The ever-changing and improving technology of cellphones keeps us connected to family and work while we are traveling. Long flights offer us some down time to get work done, so keeping our smartphones up and running can be helpful. Yet, without fail, the announcement comes at the beginning of each flight that we must turn off all electronic devices, including phones, or switch them into airplane mode. Is this just a ploy to get passengers to use expensive in-flight phone service when available, or do we really need to turn our phones off during a flight?
The answer isn't as straightforward as you might think. Whether or not you can use your phone on a commercial flight depends on the airline with which you are flying and your departure country. Below we include specific laws in the U.S. that relate to cellphone use on flights, the dangers of phone use on flights, and how things might change in the future.

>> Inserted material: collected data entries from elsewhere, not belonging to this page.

Computed values

a-SiO2 with free OH groups (restructured, HF uptake of 0.7 molecules nm⁻²), surface area of 1.45 nm² per cell
functional: RPBE//r²SCAN+rVV10
remark: a rebuilt layer, which a real surface needn't reach; one patch of a glass that a learned potential made
shift of the vacuum level from the unmodified surface (against the potential deep in the slab): 0.42 eV

fluorinated bixbyite In2O3(111) with 3.4 μ-F per nm², after each of 1.1 O per nm² was exchanged for 2 F, surface area of 1.78 nm² per cell
functional: r²SCAN+rVV10
shift of the vacuum level from the unmodified surface (against the potential deep in the slab): 0.02 eV

clean surface of amorphous InGaZnO4 following hydrogen adsorption to a coverage of 15.5 atoms/nm², surface area of 1.16 nm² per cell
functional: r²SCAN+rVV10
remark: a rebuilt layer, which a real surface needn't reach; electrons probably enter the slab's conduction band, so it's sensitive to the cell and method; one patch of a glass that a learned potential made
shift of the vacuum level from the unmodified surface (against the potential deep in the slab): -0.62 eV

Br/Ge(100), coverage 12.5 Br nm⁻², adsorbed on the clean p(2×2) buckled-dimer reconstruction, surface area of 1.28 nm² per cell
functional: r²SCAN+rVV10
remark: a rebuilt layer, which a real surface needn't reach; this method missed its lab check on level shifts
shift of the vacuum level from the unmodified surface (against the potential deep in the slab): 1.27 eV

AlN(0001) with every outermost Al singly capped (NH2:NH3 = 3:1), following NH2 → Br ligand exchange at 3.0 nm⁻², surface area of 1.00 nm² per cell
functional: RPBE//r²SCAN+rVV10
remark: a rebuilt layer, which a real surface needn't reach; the polar slab has an unscreened field
shift of the vacuum level from the unmodified surface (against the potential deep in the slab): 1.59 eV

F-containing a-Al2O3 after O → 2 F exchange at 2.7 O/nm² (rearranged structure), surface area of 1.11 nm² per cell
functional: RPBE//r²SCAN+rVV10
remark: one patch of a glass that a learned potential made
shift of the vacuum level from the unmodified surface (against the potential deep in the slab): 0.25 eV

m-HfO2(001) with 7.6 bridging OH nm⁻², after Br substitution of 5.7 OH nm⁻², surface area of 1.05 nm² per cell
functional: RPBE//r²SCAN+rVV10
shift of the vacuum level from the unmodified surface (against the potential deep in the slab): 1.46 eV

partially F-substituted Si(100)-(2×1) with one OH and one H per dimer and all OH on the same side of the row, 0.8 OH nm⁻² exchanged for F, surface area of 1.18 nm² per cell
functional: rev-vdW-DF2//r²SCAN+rVV10
remark: r2SCAN+rVV10 missed its lab check on level shifts
shift of the vacuum level from the unmodified surface (against the potential deep in the slab): 0.23 eV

Calculated properties

| Crystal | Space group | Case | Functional | Result |
|---|---|---|---|---|
| Ag | - | Pt substitutional, x_Pt = 12.5% | WC | near-Fermi-level density of states (DOS, window half-width ≈ 0.4 eV) 0.261 states/eV per atom |
| TaNbW4Mo10 | P4/mmm | - | r²SCAN | near-Fermi-level density of states (DOS, window half-width ≈ 0.4 eV) 0.458 states/eV per atom; mixing energy relative to NbW2Mo5 and TaW2Mo5 in the I4/mmm structure -0.160 meV per atom |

U.S. Laws Against Cellphone Use on an Airplane
Two government agencies control the legality of cell phone use on an airplane — the Federal Communications Commission (FCC) and the Federal Aviation Administration (FAA). It might seem odd, but the FCC actually governs cell phone use in the air up to a certain altitude, and the FAA governs cellphone use on the ground. The FCC's ban on cellphone use in the air has to do with avoiding issues with cell phone towers. The law clearly states:
"Cellular telephones installed in or carried aboard airplanes, balloons or any other type of aircraft must not be operated while such aircraft are airborne (not touching the ground). When any aircraft leaves the ground, all cellular telephones on board that aircraft must be turned off."

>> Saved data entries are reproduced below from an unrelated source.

{"compound": "SrO2 (010) surface", "space_group": "No. 15", "system": "d_slab = 7.6 Å", "method": "r²SCAN", "theoretical band-gap energy [eV]": 2.76}
{"compound": "RbCuZnS2", "space_group": "Cmme", "method": "HSE", "theoretical band-gap energy [eV]": 3.32}
{"compound": "Nb2Fe (100) surface", "space_group": "No. 139", "system": "d_slab = 6.2 Å", "method": "PET-OMat-S (machine-learned potential)", "γ_surf [J/m²]": 2.37}
{"compound": "CaY2Au2CuIn3", "space_group": "Amm2", "system": "(110) surface, 7.1 Å film", "method": "r2SCAN+SOC", "remark": "doubtful", "DOS within ~0.2 eV of EF [states/eV per atom]": 0.489}
{"compound": "half-Heusler TiNiGe", "space_group": "F-43m", "method": "r²SCAN", "bulk modulus K [GPa]": 160}
{"compound": "Mo3Co3Al2 (10-10) surface", "space_group": "No. 155", "system": "d_slab = 8.0 Å", "method": "GGA-PBEsol", "theoretical band-gap energy [eV]": 0.00}
{"compound": "RuRh", "system": "(10-11) surface slab, t_film ≈ 9 Å, surface ∥ parent {20-21}_hex, Co replacing the outermost Rh", "method": "r²SCAN", "net magnetic moment μ [μB per atom]": 0.32}
{"compound": "Nb5Ir4Rh (101) surface", "space_group": "No. 123", "system": "d_slab = 5.6 Å", "method": "HSE", "theoretical band-gap energy [eV]": 0.00}
{"compound": "Ti4W4C5", "space_group": "No. 160", "method": "r²SCAN", "DOS within ~0.4 eV of EF [states/eV per atom]": 0.441}
{"compound": "Ba2LuSbO6", "space_group": "Fm-3m", "system": "neutral Sb-on-Lu antisite, 40-atom cell, from the pure elements", "method": "SCAN+rVV10", "remark": "doubtful: it includes the strain energy of another functional's geometry", "defect formation enthalpy ΔHf [eV]": 7.49}
{"compound": "Zr4AuGa", "space_group": "P4/mcc", "system": "neutral Ga interstitial, 24-atom cell", "method": "HSE", "DOS within ~0.4 eV of EF [states/eV per atom]": 0.763}
{"compound": "CePd2Zn3", "space_group": "No. 191", "method": "r²SCAN", "DOS within ~0.4 eV of EF [states/eV per atom]": 1.068, "degree of spin polarisation around EF [%]": 48.86, "largest local magnetic moment (spin contribution) [Bohr magnetons]": 0.888}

This law has been controversial, causing some groups to pressure the FCC to lift the ban. After consideration, the FCC did not have enough information to conclude the in-flight use of cellphones and other wireless devices wouldn't cause harmful interference with wireless networks on the ground.
The FAA laws about cellphone use on the ground and in the air aren't quite as strict as they may seem. In fact, the law transfers authority to the airline and the pilot in command (PIC) of the aircraft, the legal word for captain. The law states that an operator or pilot in command can allow the operation of a device that they know will not cause interference with navigation or communication systems on the aircraft. In specific reference to airlines, referred to as air carriers in FAA language, the operator of the aircraft has the discretion to allow or prohibit devices.
Why Is Cell Phone Use on an Airplane Potentially Dangerous?
Cellphone use has never caused a plane crash, but the laws barring use exist because of the worry of interference with networks on the ground and navigation devices while flying. When an aircraft is traveling above 10,000 feet in the sky, a cellphone signal will bounce from tower to tower, sending out a stronger signal and potentially congesting networks on the ground.
Airplane manufacturers such as Boeing have dedicated ample time and resources to studying in-flight cellphone use. Boeing engineers claim your phone doesn't have to jam a pilot's radio or distort instruments to cause a catastrophe. Yet, the interference causes more work for pilots during takeoff and landing, the most critical phases of flight.
Why Doesn't a Wi-Fi Connection on a Flight Pose Risk?
Depending on the airline and your flight route, you might have had access to Wi-Fi on your flight, which might make you wonder why you couldn't use your cell phone. These connections depend on satellites, not cell phone towers, so they don't pose any potential danger of interference. Airlines that offer Wi-Fi give you the chance to surf the internet, check your email and social media, and chat via messaging apps such as Facebook Messenger and WhatsApp. Theoretically you can also make Wi-Fi calls, although most U.S.-based airlines will not allow it, because it requires more bandwidth.
Future Cell Phone Use During Air Travel
Even though FAA and FCC laws are in place for protection and aviation engineers are aware of the risks of cell phone use during flight, many of these risks are fading away. In fact, the European equivalent of the FAA, the European Aviation Safety Agency (EASA), declared that electronic devices don't pose a safety risk in 2014. The EASA, however, has left the choice to allow phone use to the airlines, many of which have chosen to allow voice communications via cellphone during flight as long as they are made through onboard cellular companies such as On Air and Aeromobile, who serve more than 30 airlines around the world.
The FCC understands that modern electronics used in the newest airplanes remain protected from interruptions, but they haven't been clear on when or if they will lift their electronic device ban as a result. Even if airlines allow cellphone use on a global scale, it's likely some carriers will always ban voice calls, except in the case of an emergency. Listening to the phone conversations of others is an annoyance for many passengers, which can be worse than the person sitting in front of you reclining their seat into your lap. The FCC continues to collect consumer data and perform technical research while considering new rules that give airlines the choice to allow cellphone use if they upgrade their airplanes and outfit them with special equipment. If the FCC changes their laws, they will leave the ultimate decision to the airline about in-flight cellular service.